Your answer must be an exact copy of every record below.
*** Opening of RECORDS TO USE ***
First-principles data

Formula & Space group & Case & Functional & Remark & Result & measured \\
\hline
CGeSi$_6$ & P3m1 & - & GFN1-xTB (tight binding) & - & density of states N(E) averaged over approximately E$_F$ ± 0.2 eV 0.087 states/eV per atom & - \\
ordered In$_{0.25}$Al$_{0.75}$As & P-4m2 & lattice fixed to that of GaAl$_3$As$_4$ & DFT (PBE) & - & mean distance to the closest neighbouring atom 2.465 angstrom; avg. NN distance at the In site (4 neighbors) 2.595 angstrom & - \\
α-MgH2 & P42/mnm & at 16 GPa & PBE+D4 & - & calculated lowest direct band-gap energy E$_{dir}$ 4.878 eV & - \\
GeSi$_5$W$_3$ & Fmm2 & at 4 GPa & DFT (PBEsol) & doubtful & density of states N(E) averaged over approximately E$_F$ ± 0.2 eV 0.089 states/eV per atom & - \\
AlGaIn4Se3Te3 & - & isolated sheet, under an in-plane biaxial strain of +1.5% & rSCAN & doubtful & E$_{vac}$ − E$_{CBM}$ 4.09 eV & - \\
ScGaN2 & P3m1 & - & mBJ & - & calculated bandgap 3.36 eV & - \\
ordered SnS$_{1.5}$Se$_{0.5}$ & Cm & - & PBE+D3(BJ) & - & volume 23.4 Å³ per atom & - \\
CdMg$_4$O$_6$Zn & Pm & -1% (001) biaxial strain & r2SCAN meta-GGA & doubtful & hole effective mass m$_h$* harmonically averaged over directions 1.529 m_e & - \\
Se$_3$W & P4/mbm & - & RPBE & - & calculated lowest direct band-gap energy E$_{dir}$ 0.703 eV & - \\
Ca$_2$O$_6$ScTa & Pmm2 & lattice fixed to that of Pb$_2$ScTaO$_6$ & DFT (PBE) & doubtful & hole effective mass m$_h$* harmonically averaged over directions 1.668 m_e & - \\
ordered Ba$_{0.75}$Ca$_{0.25}$Cl$_2$ & Pm-3m & - & DFT (PBE) & - & volume 31.6 Å³ per atom & - \\
beta-quartz O$_2$Si & - & -3.6% (11-20) biaxial strain & DFT (PBEsol) & - & calculated bandgap 5.56 eV & unstrained O2Si (amorphous, fused silica): band gap = 9.0 eV (298 K) \\
Si$_2$SrY$_2$ & P4mm & - & TASK & - & hole effective mass m$_h$* harmonically averaged over directions 0.546 m_e & - \\
BiO$_6$Sc$_2$Ti & R32 & at 4 GPa & DFT (PBE) & - & volume 12.4 Å³ per atom & - \\
GeBiSbTe4 & C2/m & -1% biaxial strain in the (001) plane & DFT (PBE) & - & lattice parameter a 26.64 angstrom; b-axis length 4.301 angstrom; unit cell dimension c 7.619 angstrom; crystal density 6.988 g/cm³; mean distance to the closest neighbouring atom 2.990 angstrom; minimum first-shell distance around Bi 3.088 angstrom & - \\
In$_2$NSb & P-4m2 & - & r2SCAN meta-GGA & - & volume 24.0 Å³ per atom & - \\
Hf$_2$NbO$_6$ & P-3m1 & +1.5% strain along the [1-100] axis, no transverse cell relaxation & PET-OMAD-S (machine-learned potential) & - & energy difference ΔE with respect to the unstrained lattice 2.953 meV atom⁻¹; uniaxial normal stress (compression negative) 5.954 GPa & - \\
CoRh2CuAl8 & Cmmm, #65 & - & MACE-MPA-0 (machine-learned potential) & - & VRH shear modulus G 61.83 GPa; modulus of elasticity (Hill average) 159.3 GPa & - \\
CdClCsI$_2$ & Pmmm & - & PET-OMat-S (machine-learned potential) & - & formation energy -1.23 eV per atom & - \\
CoS$_6$Sr$_2$W & Fm-3m & at 8 GPa & DFT (PBE) & - & magnetic moment per atom 0.09 μB per atom & - \\
BiMgSbSe$_4$ & C2/m & - & DFT (PBE) & doubtful: the differences between the cells may be largely numerical noise or rounding & conduction-band effective mass 0.28 m_e & - \\
EuMg & Pm-3m & uniaxial [001] strain of -1% & PET-OMat-S (machine-learned potential) & - & volume 31.9 Å³ per atom & - \\
H$_2$O$_6$WZr & R-3 & - & DFT (PBEsol) & - & volume 9.1 Å³ per atom & - \\
CoNi3Si8 & Cmmm & +1% biaxial strain in the (001) plane & DFT (PBE) & - & volume 13.3 Å³ per atom & - \\
scheelite-type AgO$_4$Re & - & - & DFT (PBE) & - & conduction-band effective mass 0.99 m_e & - \\
VMoTe4 & P-6m2 & - & DFT (PBE) & - & density of states N(E) averaged over approximately E$_F$ ± 0.2 eV 0.203 states/eV per atom; spin polarisation of the electronic states near the Fermi level -32.95 %; highest spin moment of any atom 1.319 Bohr magnetons & - \\
cubic NbO$_3$Sr & - & - & DFT (PBEsol) & - & volume 13.0 Å³ per atom & NbO3Sr (Pnma): volume = 13.07 Å³/atom (diffraction) \\
H$_2$LiN & Pccn & - & PBE+D3(BJ) & - & volume 7.1 Å³ per atom & H2LiN (I-4): volume = 8.15 Å³/atom (diffraction) \\
GdPtSn$_2$ & P4/mmm & - & rSCAN & - & magnetic moment per atom 1.79 μB per atom & - \\
S$_6$Sn$_2$Ti & - & freestanding sheet, in-plane ε$_{xx}$ = ε$_{yy}$ = +1.5% & DFT (PBE) & - & E$_{vac}$ − E$_{VBM}$ 6.55 eV & - \\
rock-salt LaS & - & - & optB88-vdW & - & bulk modulus 83 GPa & bulk modulus = 89 GPa \\
CSi$_7$ & I-42m & - & DFT (PBEsol) & - & bulk modulus 114 GPa & - \\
*** Close of RECORDS TO USE ***
## WORKED SOLUTION
First-principles data

Formula & Space group & Case & Functional & Remark & Result & measured \\
\hline
CGeSi$_6$ & P3m1 & - & GFN1-xTB (tight binding) & - & density of states N(E) averaged over approximately E$_F$ ± 0.2 eV 0.087 states/eV per atom & - \\
ordered In$_{0.25}$Al$_{0.75}$As & P-4m2 & lattice fixed to that of GaAl$_3$As$_4$ & DFT (PBE) & - & mean distance to the closest neighbouring atom 2.465 angstrom; avg. NN distance at the In site (4 neighbors) 2.595 angstrom & - \\
α-MgH2 & P42/mnm & at 16 GPa & PBE+D4 & - & calculated lowest direct band-gap energy E$_{dir}$ 4.878 eV & - \\
GeSi$_5$W$_3$ & Fmm2 & at 4 GPa & DFT (PBEsol) & doubtful & density of states N(E) averaged over approximately E$_F$ ± 0.2 eV 0.089 states/eV per atom & - \\
AlGaIn4Se3Te3 & - & isolated sheet, under an in-plane biaxial strain of +1.5% & rSCAN & doubtful & E$_{vac}$ − E$_{CBM}$ 4.09 eV & - \\
ScGaN2 & P3m1 & - & mBJ & - & calculated bandgap 3.36 eV & - \\
ordered SnS$_{1.5}$Se$_{0.5}$ & Cm & - & PBE+D3(BJ) & - & volume 23.4 Å³ per atom & - \\
CdMg$_4$O$_6$Zn & Pm & -1% (001) biaxial strain & r2SCAN meta-GGA & doubtful & hole effective mass m$_h$* harmonically averaged over directions 1.529 m_e & - \\
Se$_3$W & P4/mbm & - & RPBE & - & calculated lowest direct band-gap energy E$_{dir}$ 0.703 eV & - \\
Ca$_2$O$_6$ScTa & Pmm2 & lattice fixed to that of Pb$_2$ScTaO$_6$ & DFT (PBE) & doubtful & hole effective mass m$_h$* harmonically averaged over directions 1.668 m_e & - \\
ordered Ba$_{0.75}$Ca$_{0.25}$Cl$_2$ & Pm-3m & - & DFT (PBE) & - & volume 31.6 Å³ per atom & - \\
beta-quartz O$_2$Si & - & -3.6% (11-20) biaxial strain & DFT (PBEsol) & - & calculated bandgap 5.56 eV & unstrained O2Si (amorphous, fused silica): band gap = 9.0 eV (298 K) \\
Si$_2$SrY$_2$ & P4mm & - & TASK & - & hole effective mass m$_h$* harmonically averaged over directions 0.546 m_e & - \\
BiO$_6$Sc$_2$Ti & R32 & at 4 GPa & DFT (PBE) & - & volume 12.4 Å³ per atom & - \\
GeBiSbTe4 & C2/m & -1% biaxial strain in the (001) plane & DFT (PBE) & - & lattice parameter a 26.64 angstrom; b-axis length 4.301 angstrom; unit cell dimension c 7.619 angstrom; crystal density 6.988 g/cm³; mean distance to the closest neighbouring atom 2.990 angstrom; minimum first-shell distance around Bi 3.088 angstrom & - \\
In$_2$NSb & P-4m2 & - & r2SCAN meta-GGA & - & volume 24.0 Å³ per atom & - \\
Hf$_2$NbO$_6$ & P-3m1 & +1.5% strain along the [1-100] axis, no transverse cell relaxation & PET-OMAD-S (machine-learned potential) & - & energy difference ΔE with respect to the unstrained lattice 2.953 meV atom⁻¹; uniaxial normal stress (compression negative) 5.954 GPa & - \\
CoRh2CuAl8 & Cmmm, #65 & - & MACE-MPA-0 (machine-learned potential) & - & VRH shear modulus G 61.83 GPa; modulus of elasticity (Hill average) 159.3 GPa & - \\
CdClCsI$_2$ & Pmmm & - & PET-OMat-S (machine-learned potential) & - & formation energy -1.23 eV per atom & - \\
CoS$_6$Sr$_2$W & Fm-3m & at 8 GPa & DFT (PBE) & - & magnetic moment per atom 0.09 μB per atom & - \\
BiMgSbSe$_4$ & C2/m & - & DFT (PBE) & doubtful: the differences between the cells may be largely numerical noise or rounding & conduction-band effective mass 0.28 m_e & - \\
EuMg & Pm-3m & uniaxial [001] strain of -1% & PET-OMat-S (machine-learned potential) & - & volume 31.9 Å³ per atom & - \\
H$_2$O$_6$WZr & R-3 & - & DFT (PBEsol) & - & volume 9.1 Å³ per atom & - \\
CoNi3Si8 & Cmmm & +1% biaxial strain in the (001) plane & DFT (PBE) & - & volume 13.3 Å³ per atom & - \\
scheelite-type AgO$_4$Re & - & - & DFT (PBE) & - & conduction-band effective mass 0.99 m_e & - \\
VMoTe4 & P-6m2 & - & DFT (PBE) & - & density of states N(E) averaged over approximately E$_F$ ± 0.2 eV 0.203 states/eV per atom; spin polarisation of the electronic states near the Fermi level -32.95 %; highest spin moment of any atom 1.319 Bohr magnetons & - \\
cubic NbO$_3$Sr & - & - & DFT (PBEsol) & - & volume 13.0 Å³ per atom & NbO3Sr (Pnma): volume = 13.07 Å³/atom (diffraction) \\
H$_2$LiN & Pccn & - & PBE+D3(BJ) & - & volume 7.1 Å³ per atom & H2LiN (I-4): volume = 8.15 Å³/atom (diffraction) \\
GdPtSn$_2$ & P4/mmm & - & rSCAN & - & magnetic moment per atom 1.79 μB per atom & - \\
S$_6$Sn$_2$Ti & - & freestanding sheet, in-plane ε$_{xx}$ = ε$_{yy}$ = +1.5% & DFT (PBE) & - & E$_{vac}$ − E$_{VBM}$ 6.55 eV & - \\
rock-salt LaS & - & - & optB88-vdW & - & bulk modulus 83 GPa & bulk modulus = 89 GPa \\
CSi$_7$ & I-42m & - & DFT (PBEsol) & - & bulk modulus 114 GPa & - \\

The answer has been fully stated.